The conventional phase-change optical disk is generally fabricated by the sputtering process, which has a drawback of requiring an initialization process to change the as-deposited recording layer in the disk from amorphous to crystalline phases before the disk can be used for reading or writing. In order to develop an initialization-free process, the Sb 2Te 3 alloy was used as an additional layer below or above the recording Ge 2Sb 2Te 5 layer to study its effect on crystallization behaviors of the recording layer. The layer structures were deposited on substrates of Si wafer, Cu-mesh to examine crystal structure (XRD), amorphous-to-crystal transformation (DSC) and microstructure (TEM). The complete disk specimens were prepared on PC board to measure their dynamic properties, such as reflectivity, jitter and modulation (dynamic tester); and to examine the effects of laser pulse duration time, position and thickness of Sb 2Te 3 layer on static reflectivity of the disk (static tester), where Avrami coefficient ‘ q’ in J-M-A rate equation can be derived.

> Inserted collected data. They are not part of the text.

Relaxed structures: TlPbI3

Hydrostatic pressure was applied to TlPbI3. The atoms and the lattice relaxed at each pressure.

TlPbI3 (Pm-3m), unstable to distortion according to a learned potential, relaxed in PBE (Quantum ESPRESSO):
{"group": "Pm-3m", "cell": {"a": 6.337}, "sites": [["I", "3d", 0, 0, 0.5], ["Pb", "1a", 0, 0, 0], ["Tl", "1b", 0.5, 0.5, 0.5]]}

TlPbI3 (Pm-3m), unstable to distortion according to a learned potential, relaxed in rVV10 (VASP):
{"group": "Pm-3m", "cell": {"a": 6.288}, "sites": [["I", "3d", 0, 0, 0.5], ["Pb", "1a", 0, 0, 0], ["Tl", "1b", 0.5, 0.5, 0.5]]}

TlPbI3 (Pm-3m), unstable to distortion according to a learned potential, relaxed in MS2 (GPAW):
{"group": "Pm-3m", "cell": {"a": 6.235}, "sites": [["I", "3d", 0, 0, 0.5], ["Pb", "1a", 0, 0, 0], ["Tl", "1b", 0.5, 0.5, 0.5]]}

TlPbI3 (Pm-3m), at 2 GPa, relaxed in PBE (Quantum ESPRESSO):
{"group": "Pm-3m", "cell": {"a": 6.126}, "sites": [["I", "3d", 0, 0, 0.5], ["Pb", "1a", 0, 0, 0], ["Tl", "1b", 0.5, 0.5, 0.5]]}

TlPbI3 (Pm-3m), at 2 GPa, relaxed in rVV10 (VASP):
{"group": "Pm-3m", "cell": {"a": 6.107}, "sites": [["I", "3d", 0, 0, 0.5], ["Pb", "1a", 0, 0, 0], ["Tl", "1b", 0.5, 0.5, 0.5]]}

TlPbI3 (Pm-3m), at 2 GPa, relaxed in MS2 (GPAW):
{"group": "Pm-3m", "cell": {"a": 6.047}, "sites": [["I", "3d", 0, 0, 0.5], ["Pb", "1a", 0, 0, 0], ["Tl", "1b", 0.5, 0.5, 0.5]]}

TlPbI3 (Pm-3m), at 4 GPa, relaxed in PBE (Quantum ESPRESSO):
{"group": "Pm-3m", "cell": {"a": 5.982}, "sites": [["I", "3d", 0, 0, 0.5], ["Pb", "1a", 0, 0, 0], ["Tl", "1b", 0.5, 0.5, 0.5]]}

TlPbI3 (Pm-3m), at 4 GPa, relaxed in rVV10 (VASP):
{"group": "Pm-3m", "cell": {"a": 5.979}, "sites": [["I", "3d", 0, 0, 0.5], ["Pb", "1a", 0, 0, 0], ["Tl", "1b", 0.5, 0.5, 0.5]]}

TlPbI3 (Pm-3m), at 4 GPa, relaxed in MS2 (GPAW):
{"group": "Pm-3m", "cell": {"a": 5.915}, "sites": [["I", "3d", 0, 0, 0.5], ["Pb", "1a", 0, 0, 0], ["Tl", "1b", 0.5, 0.5, 0.5]]}

TlPbI3 (Pm-3m), at 6 GPa, relaxed in PBE (Quantum ESPRESSO):
{"group": "Pm-3m", "cell": {"a": 5.872}, "sites": [["I", "3d", 0, 0, 0.5], ["Pb", "1a", 0, 0, 0], ["Tl", "1b", 0.5, 0.5, 0.5]]}

TlPbI3 (Pm-3m), at 6 GPa, relaxed in rVV10 (VASP):
{"group": "Pm-3m", "cell": {"a": 5.88}, "sites": [["I", "3d", 0, 0, 0.5], ["Pb", "1a", 0, 0, 0], ["Tl", "1b", 0.5, 0.5, 0.5]]}

TlPbI3 (Pm-3m), at 6 GPa, relaxed in MS2 (GPAW):
{"group": "Pm-3m", "cell": {"a": 5.813}, "sites": [["I", "3d", 0, 0, 0.5], ["Pb", "1a", 0, 0, 0], ["Tl", "1b", 0.5, 0.5, 0.5]]}

Relaxed surfaces of BaHgTe2 (Pca21)

Miller indices refer to the conventional cell with roughly a = 8.5 Å, b = 8.5 Å, c = 8.5 Å. A slab's termination, or an adsorbate's site, needn't be the most stable one. Unless it was free, the lattice is the bulk crystal's, which may come from another functional.

A (010) slab (8 Ba, 8 Hg and 16 Te atoms), relaxed in r2SCAN+rVV10:
32
Lattice="8.585 0 0 0 8.3513 0 0 0 31.5358" pbc="T T F"
Te 7.311 1.204 7.841
Te 5.566 5.379 7.841
Hg 4.048 3.934 9.406
Hg 0.245 8.11 9.406
Ba 8.172 3.983 9.628
Ba 4.705 8.159 9.628
Te 2.486 2.248 10.783
Te 1.807 6.423 10.783
Te 6.693 2.457 12.293
Te 6.184 6.632 12.293
Ba 0.456 0.067 13.407
Ba 3.836 4.243 13.407
Hg 8.063 4.15 13.852
Hg 4.814 8.326 13.852
Te 3.084 1.363 15.308
Te 1.209 5.539 15.308
Te 7.376 1.363 16.228
Te 5.501 5.539 16.228
Hg 3.771 4.15 17.684
Hg 0.522 8.326 17.684
Ba 4.749 0.067 18.129
Ba 8.129 4.243 18.129
Te 2.401 2.457 19.243
Te 1.892 6.632 19.243
Te 6.778 2.248 20.753
Te 6.099 6.423 20.753
Ba 3.88 3.983 21.908
Ba 0.413 8.159 21.908
Hg 8.34 3.934 22.129
Hg 4.537 8.11 22.129
Te 3.019 1.204 23.695
Te 1.274 5.379 23.695

A (001) slab (8 Ba, 8 Hg and 16 Te atoms), relaxed in r2SCAN+rVV10 with the first 12 atoms held:
32
Lattice="8.585 0 0 0 8.3568 0 0 0 31.4261" pbc="T T F"
Ba 0.449 1.819 13.297
Ba 4.741 6.537 13.297
Hg 4.903 2.282 13.46
Hg 0.61 6.075 13.46
Te 6.259 0.706 15.175
Te 1.967 7.651 15.175
Te 1.171 3.69 16.251
Te 5.463 4.667 16.251
Ba 3.844 1.819 17.473
Ba 8.136 6.537 17.473
Hg 7.975 2.282 17.635
Hg 3.682 6.075 17.635
Te 1.396 3.757 7.828
Te 5.689 4.599 7.828
Ba 3.976 1.978 9.206
Ba 8.269 6.379 9.206
Hg 8.114 2.59 9.329
Hg 3.822 5.767 9.329
Te 6.778 0.718 10.735
Te 2.486 7.639 10.735
Te 3.131 3.68 12.035
Te 7.424 4.676 12.035
Te 6.61 0.701 19.282
Te 2.318 7.656 19.282
Te 2.807 3.553 20.384
Te 7.1 4.804 20.384
Ba 0.024 1.95 21.802
Ba 4.316 6.407 21.802
Hg 4.366 1.991 21.873
Hg 0.074 6.366 21.873
Te 5.939 0.608 23.47
Te 1.646 7.749 23.47

A (210) slab (12 Ba, 12 Hg and 24 Te atoms), relaxed in r2SCAN+rVV10 with the first 18 atoms held:
48
Lattice="8.3513 0 0 0 18.7896 0 0 0 27.5806" pbc="T T F"
Te 6.032 5.613 11.718
Te 1.857 13.588 12.044
Hg 4.317 7.635 12.205
Te 6.032 13.752 12.363
Ba 4.155 16.692 12.56
Te 2.933 1.176 12.699
Te 2.933 9.701 13.146
Hg 0.141 17.587 13.29
Ba 8.33 7.707 13.358
Ba 4.155 4.06 14.222
Hg 4.317 12.97 14.29
Te 7.109 2.067 14.435
Te 7.109 10.592 14.881
Ba 8.33 13.865 15.021
Te 1.857 16.805 15.217
Hg 0.141 4.133 15.376
Te 6.032 16.969 15.536
Te 1.857 6.155 15.862
Te 6.038 13.373 7.983
Te 5.944 2.429 8.526
Te 3.664 8.661 8.493
Hg 4.4 15.304 8.691
Ba 4.187 5.352 8.966
Te 2.778 17.243 9.398
Ba 8.311 15.282 9.744
Hg 1.489 8.019 9.947
Te 7.4 9.397 10.444
Ba 4.374 11.449 10.367
Hg 4.427 1.615 10.535
Te 7.028 18.108 11.126
Ba 8.22 2.594 11.207
Te 1.764 5.463 11.293
Hg 0.26 11.494 11.545
Hg 4.436 0.273 16.035
Te 5.939 6.304 16.288
Ba 4.044 9.174 16.374
Te 2.852 12.449 16.454
Hg 0.251 10.152 17.045
Te 3.224 2.371 17.137
Ba 0.198 0.318 17.214
Hg 5.664 3.748 17.634
Ba 4.136 15.275 17.836
Te 6.954 13.314 18.182
Ba 0.011 6.415 18.614
Hg 0.225 15.253 18.89
Te 7.839 3.106 19.088
Te 1.768 9.339 19.054
Te 1.862 17.184 19.597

The results show that effect of Sb 2Te 3 layer is essentially to induce crystallization of Ge 2Sb 2Te 5 recording layer from (110) plane of Sb 2Te 3 crystals. This is due to the fact that the crystallization temperature of Sb 2Te 3 crystal is 85 °C below that of Ge 2Sb 2Te 5 crystal, in addition to a lower lattice mismatch between two crystals. The is in agreement with the J-M-A kinetic analyses that the rate controlling step for amorphous-crystal transformation in disk specimens with Sb 2Te 3 layer over 15-nm thickness is mainly governed by nucleation with q=2.53–2.79>2.5 in J-M-A equation. Regarding the effects of Sb 2Te 3 layer on disk properties, the results show that under the 10 nm Ge 2Sb 2Te 5 layer thickness, the Sb 2Te 3-assisted disks with lower Sb 2Te 3 layer thickness between 13 and 20 nm show the best combination of reflectivity and modulation. The most important advantage of this process is that the Sb 2Te 3-assisted disks require no initialization process, because the as-deposited disks can be directly written and erased.